The normalization sweeping function brings the TrainLayer into a canonical format. The core that has been normalized onto is the only core with trainable parameters. The reason for this function is, that keeping all cores variable leads to a highly nonlinear behaviour, which might not be advantageous for the optimization (depends on the problem though).

[7]:

# define the size of the linear layers
size = 2**8

#create the linear model
ref_model = LinearLayerNN(size)

# train the model
model_loss = []
train_gen = training(train_loader, ref_model, 2)
for loss in train_gen:
    model_loss.append(loss)
eval_model(test_loader, ref_model)

Epoch [2/2], Step [1875/1875],Loss: 0.0719
Accuracy on the test set is 97.36% and took 3.18s

After defining all layers we can start by training the normal neural network with a size of 256.

[8]:

# create the tensorized model by approximating the first layer
tn_model = deepcopy(ref_model)
tn_model.fc1 = TrainLayer(ref_model.fc1.weight.data, 16)

# start the training
tn_model_loss = []
training_gen = training(train_loader, tn_model, 2)
norm_sweep = normalization_sweeping(tn_model.fc1)
while True:
    try:
        next(norm_sweep)
        tn_model_loss.append(next(training_gen))
    except StopIteration:
        break

print_memory_savings(tn_model, ref_model)
eval_model(test_loader, tn_model)

Epoch [2/2], Step [1875/1875],Loss: 0.1179
72% memory savings in respect to the reference model
Accuracy on the test set is 96.34% and took 2.63s

[12]:

eval_model(test_loader, ref_model)
eval_model(test_loader, tn_model)

Accuracy on the test set is 97.36% and took 2.61s
Accuracy on the test set is 96.34% and took 3.24s

Using the pretrained model as input we can now approximate the first layer as a tensor train.

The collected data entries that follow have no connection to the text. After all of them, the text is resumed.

Relaxed structures from a DFT study of SiMe3(NMe2) adsorbed on Si(100)-(2×1), with one Cl on each dimer atom

They can include metastable forms and reference structures, such as a clean host or a free molecule. Learned potentials proposed many of the starting structures, and made any amorphous part.

A slab (C5Cl8H31NSi57), relaxed in r2SCAN+rVV10 with the first 32 atoms held:
102
Lattice="10.8715 0 0 0 10.8715 0 0 0 32" pbc="T T F"
H 0.805 0.805 5.004
H 6.24 0.804 5
H 1.913 1.913 5.004
H 7.35 1.914 5
H 3.523 3.523 5.004
H 8.958 3.522 5
H 4.63 4.63 5.004
H 10.068 4.632 5
H 0.804 6.24 5
H 6.241 6.241 5.004
H 7.348 7.348 5.004
H 1.914 7.35 5
H 3.522 8.958 5
H 8.959 8.959 5.004
H 4.632 10.068 5
H 10.066 10.066 5.004
Si 0 0 5.927
Si 5.436 0 5.927
Si 2.718 2.718 5.927
Si 8.154 2.718 5.927
Si 0 5.436 5.927
Si 5.436 5.436 5.927
Si 2.718 8.154 5.927
Si 8.154 8.154 5.927
Si 4.077 1.359 7.286
Si 9.513 1.359 7.286
Si 1.359 4.077 7.286
Si 6.795 4.077 7.286
Si 4.077 6.795 7.286
Si 9.513 6.795 7.286
Si 1.359 9.513 7.286
Si 6.795 9.513 7.286
Si 8.132 0.022 8.643
Si 5.457 2.696 8.642
Si 10.849 2.74 8.644
Si 8.175 5.415 8.643
Si 2.696 5.458 8.643
Si 0.021 8.133 8.642
Si 5.414 8.176 8.644
Si 2.739 10.851 8.643
Si 1.359 1.359 9.924
Si 4.077 4.076 9.922
Si 6.795 6.795 9.925
Si 9.512 9.512 9.923
Si 6.795 1.361 10.078
Si 9.511 4.078 10.079
Si 1.357 6.795 10.077
Si 4.076 9.514 10.078
Si -0.001 -0.001 11.246
Si 2.718 2.718 11.245
Si 5.435 5.434 11.245
Si 8.154 8.155 11.247
Si 5.435 0.003 11.474
Si 8.152 2.72 11.476
Si 10.869 5.438 11.476
Si 2.715 8.155 11.472
Si 9.578 1.295 12.725
Si 4.012 1.428 12.728
Si 1.423 4.012 12.724
Si 6.728 4.144 12.731
Si 4.141 6.731 12.718
Si 9.446 6.861 12.732
Si 6.858 9.448 12.723
Si 1.292 9.578 12.728
Si 2.214 0.504 13.937
Si 0.503 2.215 13.939
Si 4.928 3.228 13.943
Si 3.218 4.938 13.933
Si 7.641 5.948 13.941
Si 5.931 7.655 13.936
Si 10.365 8.66 13.944
Si 8.654 10.37 13.936
Cl 0.004 2.713 15.875
Cl 5.413 2.736 15.883
Cl 2.711 5.444 15.867
Cl 8.122 5.47 15.888
Cl 5.432 8.129 15.877
Cl 10.849 8.176 15.889
Cl 2.716 10.868 15.87
Cl 8.154 10.867 15.873
H 5.487 10.826 17.382
H 2.874 7.975 17.856
H 7.684 8.459 18.005
H 4.553 6.214 18.153
C 5.497 0.116 18.461
H 3.13 9.544 18.627
H 4.544 0.571 18.741
H 6.278 0.85 18.682
C 3.306 8.473 18.735
N 4.723 8.192 18.834
H 6.059 6.582 18.993
C 4.987 6.776 18.99
C 7.572 8.796 19.038
H 8.286 9.609 19.199
Si 5.839 9.4 19.389
H 2.746 8.125 19.618
H 7.867 7.976 19.697
H 4.559 6.367 19.918
C 5.67 9.742 21.226
H 4.663 10.088 21.471
H 6.372 10.512 21.556
H 5.863 8.843 21.817

A slab (C5Cl8H31NSi57), relaxed in r2SCAN+rVV10 with the first 32 atoms held:
102
Lattice="10.8715 0 0 0 10.8715 0 0 0 32" pbc="T T F"
H 0.805 0.805 5.004
H 6.24 0.804 5
H 1.913 1.913 5.004
H 7.35 1.914 5
H 3.523 3.523 5.004
H 8.958 3.522 5
H 4.63 4.63 5.004
H 10.068 4.632 5
H 0.804 6.24 5
H 6.241 6.241 5.004
H 7.348 7.348 5.004
H 1.914 7.35 5
H 3.522 8.958 5
H 8.959 8.959 5.004
H 4.632 10.068 5
H 10.066 10.066 5.004
Si 0 0 5.927
Si 5.436 0 5.927
Si 2.718 2.718 5.927
Si 8.154 2.718 5.927
Si 0 5.436 5.927
Si 5.436 5.436 5.927
Si 2.718 8.154 5.927
Si 8.154 8.154 5.927
Si 4.077 1.359 7.286
Si 9.513 1.359 7.286
Si 1.359 4.077 7.286
Si 6.795 4.077 7.286
Si 4.077 6.795 7.286
Si 9.513 6.795 7.286
Si 1.359 9.513 7.286
Si 6.795 9.513 7.286
Si 8.131 0.023 8.642
Si 5.458 2.697 8.641
Si 10.85 2.74 8.644
Si 8.174 5.416 8.643
Si 2.696 5.458 8.642
Si 0.021 8.132 8.641
Si 5.413 8.177 8.644
Si 2.74 10.85 8.643
Si 1.359 1.359 9.923
Si 4.078 4.078 9.919
Si 6.793 6.797 9.926
Si 9.512 9.512 9.92
Si 6.793 1.36 10.075
Si 9.511 4.079 10.077
Si 1.359 6.797 10.075
Si 4.076 9.514 10.079
Si 2.721 2.721 11.241
Si 5.432 5.437 11.246
Si 8.153 8.158 11.247
Si 10.869 10.869 11.242
Si 5.436 0.003 11.475
Si 8.15 2.72 11.471
Si 10.87 5.44 11.471
Si 2.715 8.155 11.475
Si 9.576 1.295 12.716
Si 4.012 1.428 12.726
Si 1.425 4.014 12.715
Si 6.725 4.143 12.725
Si 4.137 6.731 12.729
Si 9.448 6.865 12.726
Si 6.86 9.453 12.729
Si 1.291 9.579 12.726
Si 2.208 0.511 13.929
Si 0.498 2.221 13.922
Si 4.929 3.225 13.944
Si 3.214 4.932 13.94
Si 7.646 5.944 13.931
Si 5.936 7.654 13.936
Si 10.365 8.662 13.944
Si 8.658 10.377 13.941
Cl 2.698 0.021 15.872
Cl 8.177 0.021 15.878
Cl 0.02 2.704 15.863
Cl 5.426 2.741 15.884
Cl 2.699 5.417 15.877
Cl 8.136 5.451 15.868
Cl 5.444 8.146 15.876
Cl 10.85 8.165 15.884
H 8.279 2.938 17.584
H 10.645 5.336 17.578
H 0.411 0.641 18.047
H 2.113 2.373 18.04
C 8.217 3.196 18.643
C 10.385 5.397 18.637
H 7.487 4.004 18.745
H 9.566 6.115 18.736
H 9.72 0.951 18.804
H 1.782 3.93 18.802
C 10.79 1.145 18.888
N 0.187 2.567 18.85
C 1.604 2.857 18.884
H 7.815 2.332 19.177
H 0.37 5.816 19.171
Si 9.872 3.736 19.331
H 0.281 0.672 19.814
H 2.085 2.501 19.808
C 9.718 3.897 21.193
H 8.964 4.639 21.469
H 10.665 4.207 21.643
H 9.429 2.947 21.651

A slab (C5Cl8H31NSi57), relaxed in r2SCAN+rVV10 with the first 32 atoms held:
102
Lattice="10.8715 0 0 0 10.8715 0 0 0 32" pbc="T T F"
H 0.805 0.805 5.004
H 6.24 0.804 5
H 1.913 1.913 5.004
H 7.35 1.914 5
H 3.523 3.523 5.004
H 8.958 3.522 5
H 4.63 4.63 5.004
H 10.068 4.632 5
H 0.804 6.24 5
H 6.241 6.241 5.004
H 7.348 7.348 5.004
H 1.914 7.35 5
H 3.522 8.958 5
H 8.959 8.959 5.004
H 4.632 10.068 5
H 10.066 10.066 5.004
Si 0 0 5.927
Si 5.436 0 5.927
Si 2.718 2.718 5.927
Si 8.154 2.718 5.927
Si 0 5.436 5.927
Si 5.436 5.436 5.927
Si 2.718 8.154 5.927
Si 8.154 8.154 5.927
Si 4.077 1.359 7.286
Si 9.513 1.359 7.286
Si 1.359 4.077 7.286
Si 6.795 4.077 7.286
Si 4.077 6.795 7.286
Si 9.513 6.795 7.286
Si 1.359 9.513 7.286
Si 6.795 9.513 7.286
Si 8.132 0.023 8.641
Si 5.458 2.696 8.642
Si 10.851 2.739 8.644
Si 8.176 5.414 8.644
Si 2.696 5.458 8.641
Si 0.022 8.132 8.642
Si 5.414 8.176 8.643
Si 2.74 10.85 8.645
Si 1.36 1.359 9.927
Si 4.075 4.076 9.919
Si 6.794 6.795 9.923
Si 9.514 9.515 9.919
Si 6.795 1.358 10.076
Si 9.514 4.076 10.077
Si 1.36 6.795 10.075
Si 4.077 9.513 10.079
Si 2.721 2.719 11.248
Si 5.433 5.434 11.24
Si 8.155 8.158 11.24
Si -0.001 10.87 11.248
Si 5.437 0.001 11.475
Si 8.155 2.715 11.472
Si 0.003 5.436 11.472
Si 2.717 8.152 11.475
Si 9.577 1.292 12.729
Si 4.015 1.425 12.73
Si 1.427 4.014 12.728
Si 6.729 4.142 12.716
Si 4.141 6.727 12.724
Si 9.448 6.861 12.715
Si 6.862 9.448 12.724
Si 1.293 9.575 12.729
Si 2.216 0.502 13.938
Si 0.506 2.214 13.934
Si 4.939 3.224 13.941
Si 3.225 4.932 13.944
Si 7.654 5.936 13.923
Si 5.944 7.645 13.927
Si 10.366 8.651 13.94
Si 8.658 10.365 13.944
Cl 2.712 0.008 15.876
Cl 0.009 2.715 15.872
Cl 5.454 2.74 15.878
Cl 2.739 5.425 15.885
Cl 8.14 5.46 15.864
Cl 5.448 8.136 15.867
Cl 10.852 8.138 15.877
Cl 8.165 10.849 15.886
H 5.738 5.5 17.694
H 8.015 7.923 17.711
H 8.852 3.199 17.936
H 10.495 5.01 17.879
H 10.146 6.524 18.714
H 7.328 3.438 18.79
C 8.394 3.666 18.817
N 8.611 5.097 18.804
C 10.016 5.443 18.767
C 5.737 5.654 18.774
C 7.827 7.914 18.786
H 4.993 6.424 18.997
H 6.989 8.589 18.981
H 5.391 4.732 19.247
H 8.701 8.336 19.287
Si 7.412 6.199 19.405
H 10.566 5.076 19.648
H 8.825 3.18 19.706
C 7.354 6.235 21.28
H 6.59 6.927 21.643
H 7.124 5.247 21.688
H 8.312 6.552 21.701

A slab (C5Cl8H31NSi57), relaxed in r2SCAN+rVV10 with the first 32 atoms held:
102
Lattice="10.8715 0 0 0 10.8715 0 0 0 32" pbc="T T F"
H 0.805 0.805 5.004
H 6.24 0.804 5
H 1.913 1.913 5.004
H 7.35 1.914 5
H 3.523 3.523 5.004
H 8.958 3.522 5
H 4.63 4.63 5.004
H 10.068 4.632 5
H 0.804 6.24 5
H 6.241 6.241 5.004
H 7.348 7.348 5.004
H 1.914 7.35 5
H 3.522 8.958 5
H 8.959 8.959 5.004
H 4.632 10.068 5
H 10.066 10.066 5.004
Si 0 0 5.927
Si 5.436 0 5.927
Si 2.718 2.718 5.927
Si 8.154 2.718 5.927
Si 0 5.436 5.927
Si 5.436 5.436 5.927
Si 2.718 8.154 5.927
Si 8.154 8.154 5.927
Si 4.077 1.359 7.286
Si 9.513 1.359 7.286
Si 1.359 4.077 7.286
Si 6.795 4.077 7.286
Si 4.077 6.795 7.286
Si 9.513 6.795 7.286
Si 1.359 9.513 7.286
Si 6.795 9.513 7.286
Si 8.133 0.021 8.644
Si 5.458 2.697 8.644
Si 10.85 2.74 8.642
Si 8.176 5.414 8.642
Si 2.696 5.458 8.643
Si 0.022 8.132 8.644
Si 5.414 8.176 8.642
Si 2.74 10.85 8.642
Si 1.359 1.359 9.92
Si 4.077 4.078 9.924
Si 6.796 6.796 9.92
Si 9.514 9.512 9.925
Si 6.796 1.359 10.077
Si 9.513 4.077 10.075
Si 1.36 6.795 10.079
Si 4.077 9.513 10.076
Si 0.004 0.001 11.246
Si 2.716 2.717 11.243
Si 5.438 5.439 11.243
Si 8.154 8.152 11.246
Si 8.156 2.719 11.473
Si 10.87 5.435 11.474
Si 2.72 8.156 11.475
Si 5.436 10.87 11.473
Si 9.582 1.296 12.724
Si 4.012 1.425 12.721
Si 1.423 4.011 12.724
Si 6.73 4.143 12.72
Si 4.145 6.733 12.725
Si 9.447 6.858 12.728
Si 6.859 9.445 12.725
Si 1.298 9.58 12.729
Si 2.22 0.506 13.942
Si 0.506 2.214 13.942
Si 4.933 3.221 13.929
Si 3.224 4.931 13.927
Si 7.649 5.935 13.941
Si 5.941 7.649 13.944
Si 10.37 8.657 13.936
Si 8.66 10.367 13.93
Cl 2.729 0.021 15.88
Cl 0.004 2.704 15.88
Cl 5.403 2.763 15.879
Cl 2.728 5.425 15.867
Cl 8.138 5.427 15.878
Cl 5.454 8.148 15.884
Cl 10.861 8.166 15.876
Cl 8.165 10.864 15.866
H 8.032 2.622 17.456
H 5.729 0.204 17.697
H 5.029 4.911 18.08
H 3.369 3.137 18.172
C 8.169 2.427 18.522
H 8.93 1.649 18.622
C 6.06 0.184 18.738
H 6.621 4.656 18.797
H 6.902 10.36 18.804
H 3.776 1.594 18.925
N 5.332 3.002 18.901
C 5.56 4.431 18.913
C 3.926 2.672 18.995
H 8.576 3.332 18.98
Si 6.577 1.878 19.339
H 5.251 10.636 19.341
H 5.21 4.905 19.843
H 3.474 3.02 19.937
C 6.868 1.793 21.19
H 7.661 1.083 21.438
H 7.162 2.767 21.589
H 5.965 1.478 21.72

By using the training generator and the normalization sweeping we train the newly created compressed model. In this example we get memory savings of 72% without a big loss of accuracy.

[10]:

plt.figure()
plt.plot(model_loss, label="model loss")
plt.plot(tn_model_loss, label="tn model loss")
plt.legend()
plt.xlabel("iteration")
plt.ylabel("loss")
plt.show()